His end — dying unclaimed, unnoticed, in the woods — was predictable, even inevitable. The judge admitted that as a criminal court, he wasn’t equipped to be his county’s de facto mental health system. But that’s exactly what’s happening all across America, including right here in Portsmouth.
🔁 The Same Story, Different Town
If Chase’s story sounds familiar, it’s because we’ve been reporting the same cycle in Portsmouth:
- The troubled homeless woman who’s been arrested twice in one day for disorderly conduct, only to be immediately released and back on the streets within hours.
- The man defecating on the stage in Tracy Park, who’d already been arrested earlier this year, but was turned loose again with hopes he’d make his next court date.
- Samantha Estep, who was arrested twice in the same weekend — once at the post office, once running through a local business — and was sentenced to a $10 court cost before being released.
- The revolving door of arrests at Kroger and Tracy Park, where the same names show up day after day, week after week, until the next breakdown or confrontation.
Just like in Tennessee, our police officers and judges are forced to act as front-line mental health providers, a role they were never trained for and do not have resources to fulfill.
🚨 The Revolving Door Problem
As the judge in Tennessee pointed out: jail time doesn’t fix mental illness. Whether someone spends 10 days or 10 months locked up, if they are released untreated, they will inevitably reoffend.
In Portsmouth, we’ve seen this:
- Courts hand down the “least restrictive sentence” — probation, fines, or time served.
- Jails release people within hours, sometimes before the ink on the report dries.
- Local mental health facilities lack beds or turn people away.
- Shelters and rehab centers often refuse individuals with repeated disruptive behavior.
The result? The streets of Portsmouth have become an open-air holding cell for the mentally ill.
🧩 What the Judge Is Calling For
The Tennessee judge made a blunt point:
- When America shuttered its asylums in the 1970s and ’80s, jails became the replacement.
- Now, thousands of people like Chase are stuck in a loop of arrest, release, repeat — until they die, often young, often alone.
- The judge argued it’s time to bring back institutional care — humane, properly funded, and designed to help people live their best possible lives instead of leaving them to spiral in public.
⚖️ What This Means for Portsmouth
Locally, this story hits too close to home:
- Nine large homeless camps now exist within city limits.
- Police logs show daily calls about people passed out, screaming, or trespassing in abandoned homes.
- A homeless task force was promised months ago, but little progress has been seen.
- Residents are growing frustrated and afraid, while businesses deal with constant disruptions.
And just like in Tennessee, the only time serious mental health care kicks in is after a violent crime.
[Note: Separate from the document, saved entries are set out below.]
## TlAgCd2F4Cl2 in I4mm, at 1 GPa
PET-OMat-S (machine-learned potential) results
remark: doubtful: it relaxed to a cell whose proportions differ from the given one's by over 8%; without LO-TO splitting
highest zone-center phonon frequency: 431 cm-1

## YIn2SbTe6 in Pm
rVV10 results
remark: without LO-TO splitting
highest zone-center phonon frequency: 167 cm-1

## BaAgSn in P63/mmc
HSE results
remark: without LO-TO splitting
highest zone-center phonon frequency: 152 cm-1

## ZrSSe in P21/m, +1.5% biaxial strain in the (100) plane, other dimensions held
optPBE-vdW results
remark: without LO-TO splitting
highest zone-center phonon frequency: 295 cm-1

## Pd2PtIn3 in P-3m1
HSE12s results
remark: without LO-TO splitting
highest zone-center phonon frequency: 156 cm-1

## CoCuAl in I4mm
GGA-PBEsol results
remark: without LO-TO splitting
highest zone-center phonon frequency: 329 cm-1

## PtTe5 in P2/m, +1.12% shear strain between [010] and [100]
r²SCAN results
remark: without LO-TO splitting
highest zone-center phonon frequency: 161 cm-1

## Sn3TeSe5 in P3m1
rVV10 results
remark: without LO-TO splitting
highest zone-center phonon frequency: 220 cm-1

## Cr4N in Cmmm
HSE results
remark: without LO-TO splitting
highest zone-center phonon frequency: 616 cm-1

## Ga2GeSb2Te7 in P-3m1, on the lattice of Sc2GeSb2Te7
r²SCAN+rVV10 results
remark: without LO-TO splitting
highest zone-center phonon frequency: 181 cm-1

## LaRhAs in I41md
HSE results
remark: without LO-TO splitting
highest zone-center phonon frequency: 246 cm-1

## Ag2Pd3Zn in P4/mmm
SevenNet-0 (machine-learned potential) results
remark: without LO-TO splitting
highest zone-center phonon frequency: 187 cm-1

## AuC2N3 in Cmcm, +1.2% biaxial strain in the (001) plane
r²SCAN+D3(BJ) results
remark: without LO-TO splitting
highest zone-center phonon frequency: 2434 cm-1

## LaZnSn2 in P4/nmm
GGA-PBEsol results
remark: without LO-TO splitting
highest zone-center phonon frequency: 173 cm-1

## La3AuS6 in P-1
PBE0 results
remark: without LO-TO splitting
highest zone-center phonon frequency: 351 cm-1

## NbRh2Pd in P4/mmm
GGA-PBEsol results
remark: without LO-TO splitting
highest zone-center phonon frequency: 220 cm-1

## InGa3P3Bi in R3m
GFN1-xTB (tight binding) results
remark: without LO-TO splitting
highest zone-center phonon frequency: 326 cm-1

## In4BP4As in I-4m2, at 1 GPa
GFN1-xTB (tight binding) results
remark: without LO-TO splitting
highest zone-center phonon frequency: 569 cm-1

## Co2AlSi in Fm-3m, -0.8% biaxial strain in the (110) plane
GGA-PBEsol results
remark: without LO-TO splitting
highest zone-center phonon frequency: 384 cm-1

## CdHgSe2 in Cm, +0.75% biaxial strain in the (001) plane
GGA-PBEsol results
remark: without LO-TO splitting
highest zone-center phonon frequency: 180 cm-1

## GaNbO4 in Pnc2
PET-MAD-S 1.6 (machine-learned potential) results
remark: without LO-TO splitting
highest zone-center phonon frequency: 839 cm-1

## TiTa2Mo3 in Cmm2
SevenNet-l3i5 (machine-learned potential) results
remark: without LO-TO splitting
highest zone-center phonon frequency: 232 cm-1

## In4PAsSb2 in Pmm2
PET-OMat-S+D3(BJ) (machine-learned potential) results
remark: without LO-TO splitting
highest zone-center phonon frequency: 278 cm-1

## Ti4Pt4GeSi3 in I-42m
r²SCAN results
remark: without LO-TO splitting
highest zone-center phonon frequency: 370 cm-1

## PbBr3 in C2/m, +2.25% shear strain between [100] and [010]
r²SCAN+rVV10 results
remark: without LO-TO splitting
highest zone-center phonon frequency: 231 cm-1

## ZrNbP in I4/mmm
r²SCAN results
remark: without LO-TO splitting
highest zone-center phonon frequency: 328 cm-1

## MgPt5P in P4/mmm
PET-OMat-S (machine-learned potential) results
remark: without LO-TO splitting
highest zone-center phonon frequency: 315 cm-1

## Cd4S3Se in I4/mmm, +2% uniaxial strain along [100]
MACE-MPA-0 (machine-learned potential) results
remark: without LO-TO splitting
highest zone-center phonon frequency: 237 cm-1

## Cd2Ge2AsP3 in C2, +2% uniaxial strain along [100], other dimensions held
HSE results
remark: without LO-TO splitting
highest zone-center phonon frequency: 370 cm-1

## RbNbSe3 in Cmc21, +1% biaxial strain in the (001) plane
GGA-PBEsol results
remark: without LO-TO splitting
highest zone-center phonon frequency: 314 cm-1

## Mg2HgZn5Se8 in P3m1
SevenNet-0 (machine-learned potential) results
remark: without LO-TO splitting
highest zone-center phonon frequency: 277 cm-1

## TaVPt6 in Cmmm, +2.4% biaxial strain in the (001) plane, other dimensions held
PET-OMat-S (machine-learned potential) results
remark: without LO-TO splitting
highest zone-center phonon frequency: 166 cm-1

Until then, people like Chase Scoggins— or the troubled individuals we write about here daily — are left to die slowly in public view.
💬 The Local Question
The judge’s words could have been written about Portsmouth:
- How many more people will die alone in the woods, in abandoned houses, or on sidewalks before the system changes?
- Do we wait until tragedy strikes — a violent assault, a preventable death — before acting?
- Or can Portsmouth lead the way in demanding the kind of humane, long-term care that could have saved Chase Scoggins life — and could save the lives of those still wandering our streets today?